The Syre water partnership (Partenariat de cours d'eau Syre) has urged Luxembourg Airport to do more to protect water.
According to the partnership, the airport's rapid development, construction works and increasing flight movements, as well as the use of de-icing agents (especially in winter), come to the detriment of water protection. They cited the recent contamination of the Birelerbaach river by de-icing agents as one example of this.
The partnership said in a statement that it had tried several times (in vain) to persuade the responsible authorities to remedy the situation, claiming that the airport appears to be "allowed to operate in a legal vaccuum".
With heavy rain incidents increasing in recent years, the partnership said it expected the old basins to overflow many times before the new retention basins and the new sewage treatment plant in Uebersyren (small town in southern Luxembourg) are completed.
In the meantime, the Syre water partnership posed the following questions: "Who actually pays for the damage? Does the polluter pays principle not apply here?" The partnership recalled that the sewage treatment plant in Uebersyren has overflown several times in the last few years in the winter months due to the use of large quantities of de-icing agents: "Who actually pays for the damage if the wastewater from the airport, but also the wastewater from the five connected municipalities, ends up in the Syre [river] untreated for months because the sewage treatment plant fails?"
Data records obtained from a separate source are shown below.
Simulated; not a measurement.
{"formula": "CaCrF5", "space_group": "P2_1/c", "property": "magnetic ground state among collinear orders", "method": {"name": "r²SCAN+U (U = 1 eV on Cr)", "program": "dft", "known_error": "On oxides and halides with a U in our tests, it told rightly whether a magnet has a net moment or is an antiferromagnet in 158 of 184, missed measured ordered moments by 0.3 μB on average, and gave an order to 10 of 11 that really have none. Its competing phases and elements may have used any of our builds. Put on one zero, their energies agreed within 0.13 meV per atom in nine of ten, but about one magnetic run in fifty ended in another state."}, "notes": ["The moments are spins alone, and a site's is that within a sphere whose radius is about 0.4 of its atom's shortest bond.", "In our tests on five chlorides and bromides, the gap in r²SCAN with a U was up to 1.5 eV too narrow. We have tested no fluoride, whose gap may be several eV too narrow."], "caution": "Some of these results are doubtful; see the notes after them.", "structure": {"cell": {"a": 5.44, "b": 10.102, "c": 7.498, "beta": 109.72}, "sites": [["Ca", "4e", 0.0312, 0.0204, 0.2551], ["Cr", "4e", 0.3919, 0.2459, 0.5996], ["F", "4e", 0.105, 0.122, 0.5556], ["F", "4e", 0.1466, 0.1123, 0.004], ["F", "4e", 0.3266, 0.6399, 0.362], ["F", "4e", 0.3617, 0.2007, 0.3412], ["F", "4e", 0.3844, 0.603, 0.8074]], "relaxed_in": "r²SCAN+U (U = 1 eV on Cr)", "starting_structure": "a calculated one from the Alexandria database"}, "values": {"magnetic_order": "ferromagnetic", "kind_of_order_is_decided_in_this_method": false, "net_moment_μB_per_formula_unit": 3.0, "magnetisation_T": 0.36, "site_moments_μB": {"Cr": 2.36}}, "ground_state": {"method": "r²SCAN+U", "program": "dft", "energy_above_hull_meV_per_atom": 9}, "notes_on_the_results": {"notes": ["The lowest orders that were compared lie within 1 meV per magnetic atom of each other, so in this method the crystal would order only below about 10 K, if at all, unless other pairs of spins couple more strongly.", "The magnetic order is undecided, since the lowest states are too close to rank with confidence. One of them has opposed spins and no net moment, and the values are for another. The pairs that F bridges at over 140° are Cr–F–Cr at 3.75 Å (149°).", "This is the lowest state found from 16 collinear starts. With the full k-points, and relaxed only where that promised a gain, the best other state, in which the share of Cr–Cr pairs that are opposed is all at 3.75 Å and 1/3 at 5.44 Å, lies within 0.1 meV per Cr of it. The gap depends on the order: in r²SCAN+U and on the same k-points, another state, with opposed spins and no net moment, has a gap that is 0.46 eV wider."]}}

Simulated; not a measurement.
{"formula": "AgIn2AsTe2", "space_group": "I-4m2", "property": "spin–orbit splittings at the band edges", "method": {"name": "r²SCAN with spin–orbit coupling", "program": "dft", "known_error": "In our tests on 11 semiconductors with no atom heavier than tellurium, r²SCAN's split-off energies were typically 5% under the measured ones (in Carrier and Wei, arXiv:cond-mat/0403409), while its gaps are usually too narrow, and its spin splittings have had only one test against measurement (Sakano et al., arXiv:1205.3005)."}, "notes": ["The bands, and so the gap, were made self-consistent with spin–orbit coupling, with no atom moved.", "The remaining notes are on the crystal's structure and ground state.", "r²SCAN+rVV10 puts Cu's and Ag's filled d levels too high, so such a compound's gap is typically 0.6 to 1.1 eV too narrow, and can close.", "With spin–orbit coupling a gap in r²SCAN+rVV10 is usually too narrow, so it needn't be nearer the real one than the gap without."], "structure": {"cell": {"a": 4.424, "c": 19.357}, "sites": [["Ag", "2a", 0, 0, 0], ["In", "4e", 0, 0, 0.326], ["As", "2c", 0, 0.5, 0.25], ["Te", "4f", 0, 0.5, 0.585]], "relaxed_in": "r²SCAN+rVV10", "starting_structure": "a calculated one, made by putting other elements into a structure from the Materials Project or the Crystallography Open Database and relaxing it with the learned potential PET-OMat"}, "values": {"r²SCAN_gap_without_the_coupling_eV": 0.14, "r²SCAN_gap_with_the_coupling_eV": 0.0}, "ground_state": {"method": "r²SCAN+rVV10", "program": "dft", "energy_above_hull_meV_per_atom": 12, "magnetic_order": "none"}, "notes_on_the_results": {"notes": ["With the coupling any gap is under 0.05 eV in this functional, so there are no band edges to tell of.", "HSE06 with the coupling keeps a gap, of 0.32 eV."]}, "run_times": {"this_property": ["r²SCAN single point, 2 runs (6 atoms): 11 s (75 k-points) and 16 s (243 k-points) on 4 vCPUs (Intel Xeon).", "r²SCAN single point with band energies, 4 runs (6 atoms, 147 k-points): from 6 s (bands at 14 k-points) to 27 s (bands at 65 k-points) on 4 vCPUs, summing to 63 s.", "r²SCAN+SOC single point with band energies (6 atoms, 72 k-points, with a search for the band edges): 78 s on 16 vCPUs (AMD EPYC).", "Together these used 27 vCPU-minutes."]}}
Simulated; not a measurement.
{"formula": "La3Re2O10", "space_group": "C2/m", "property": "electronic permittivity and Born charges", "method": {"name": "HSE06 perturbation theory, with the ions held, on the structure from r²SCAN, in its magnetic order and averaged over that order's domains", "program": "dft", "known_error": "In our tests of HSE06 on 15 magnetic insulators, beside four in which it gave no value or didn't finish, the electronic permittivity was typically 6% from the measured one, and no crystal's mean error was much over 10%, except in two compounds of Eu, whose values were 20 and 51% too high, but no tested crystal had a moment on a 4d or 5d metal."}, "notes": ["The indices and the reflectance, at normal incidence, hold well below the gap and above the vibrations, and the polarisability is by Clausius and Mossotti's relation. A single permittivity is a mean over directions, and the single index and the reflectance follow from the mean electronic permittivity. The principal indices are listed lowest first, and the birefringence is their spread.", "Tensors have x along a and y in the plane of a and b, and a Born tensor is that of the atom at its site's listed position, with a row for each direction of the field. An element's sites are numbered in the structure's order.", "The structure's stability wasn't tested in HSE06.", "The values leave out spin–orbit coupling.", "The remaining notes are on the crystal's structure and ground state.", "r²SCAN can choose the wrong magnetic order, or give one to a crystal that really has none."], "caution": "Some of these results are doubtful; see the notes after them.", "structure": {"cell": {"a": 7.898, "b": 7.853, "c": 7.134, "beta": 115.21}, "sites": [["La", "2a", 0, 0, 0], ["La", "4h", 0, 0.2581, 0.5], ["Re", "4i", 0.3659, 0, 0.8257], ["O", "4i", 0.0963, 0, 0.7195], ["O", "4i", 0.3289, 0, 0.5294], ["O", "4i", 0.354, 0, 0.096], ["O", "8j", 0.1336, 0.2648, 0.2122]], "relaxed_in": "r²SCAN", "starting_structure": "a measured one from the Crystallography Open Database"}, "values": {"electronic_permittivity": 5.53, "refractive_index": 2.35, "principal_refractive_indices": [2.117, 2.326, 2.589], "birefringence": 0.472, "reflectance_below_the_gap": 0.163, "electronic_polarisability_Å3_per_formula_unit": 28.8, "electronic_permittivity_tensor": [[4.74, 0, 0.71], [0, 5.41, 0], [0.71, 0, 6.44]], "born_charges_e": [{"site": "La1", "mean": 4.44, "tensor": [[5.45, 0, -1.51], [0, 5.86, 0], [-0.17, 0, 2.01]]}, {"site": "La2", "mean": 4.73, "tensor": [[3.95, 0, 0.53], [0, 4.78, 0], [-0.5, 0, 5.46]]}, {"site": "Re", "mean": 5.28, "tensor": [[4.36, 0, 0], [0, 6.28, 0], [-0.11, 0, 5.21]]}, {"site": "O1", "mean": -2.82, "tensor": [[-3.76, 0, -0.62], [0, -2.21, 0], [-1.72, 0, -2.5]]}, {"site": "O2", "mean": -2.69, "tensor": [[-1.84, 0, 0.39], [0, -2.57, 0], [1.34, 0, -3.66]]}, {"site": "O3", "mean": -1.65, "tensor": [[-2.58, 0, 0.57], [0, -1.05, 0], [0.46, 0, -1.33]]}, {"site": "O4", "mean": -2.53, "tensor": [[-1.43, 0.85, -0.06], [-0.25, -4.08, 0.26], [0.31, 2.67, -2.1]]}]}, "ground_state": {"method": "r²SCAN", "program": "dft", "energy_above_hull_meV_per_atom": 0, "magnetic_order": "antiferromagnetic"}, "notes_on_the_results": {"notes": ["Where the gap without exact exchange is narrow or closed, as it is here, HSE06's electronic permittivity can be far off.", "The remaining notes are on the crystal's structure and ground state.", "In r²SCAN, a gap as narrow as this crystal's is often half the real one, or less."]}, "run_times": {"this_property": ["HSE06 single point (30 atoms, 24 k-points, spin-polarised): 86 s on 16 vCPUs (AMD EPYC).", "HSE06 DFPT permittivity and Born charges with their ground state (30 atoms, 24 k-points, spin-polarised): 80 min on 32 vCPUs (AMD EPYC).", "Together these used 43 vCPU-hours."]}}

With many more winters foreseen before the airport's new de-icing disposal system works properly and years before the new sewage treatment plant is completed, the partnership expressed fears that the Syre river will be "polluted again and again". They maintained that the "repeated claim that the European Directive gives Luxembourg time until 2027 to put its waters in order is deliberately misleading and is intended to divert attention from past failures".
The Syre water partnership has thus called on Luxembourg Airport to urgently find interim solutions to prevent any more glycol from running uncontrolled into the Birelerbaach river and towards the sewage treatment plant.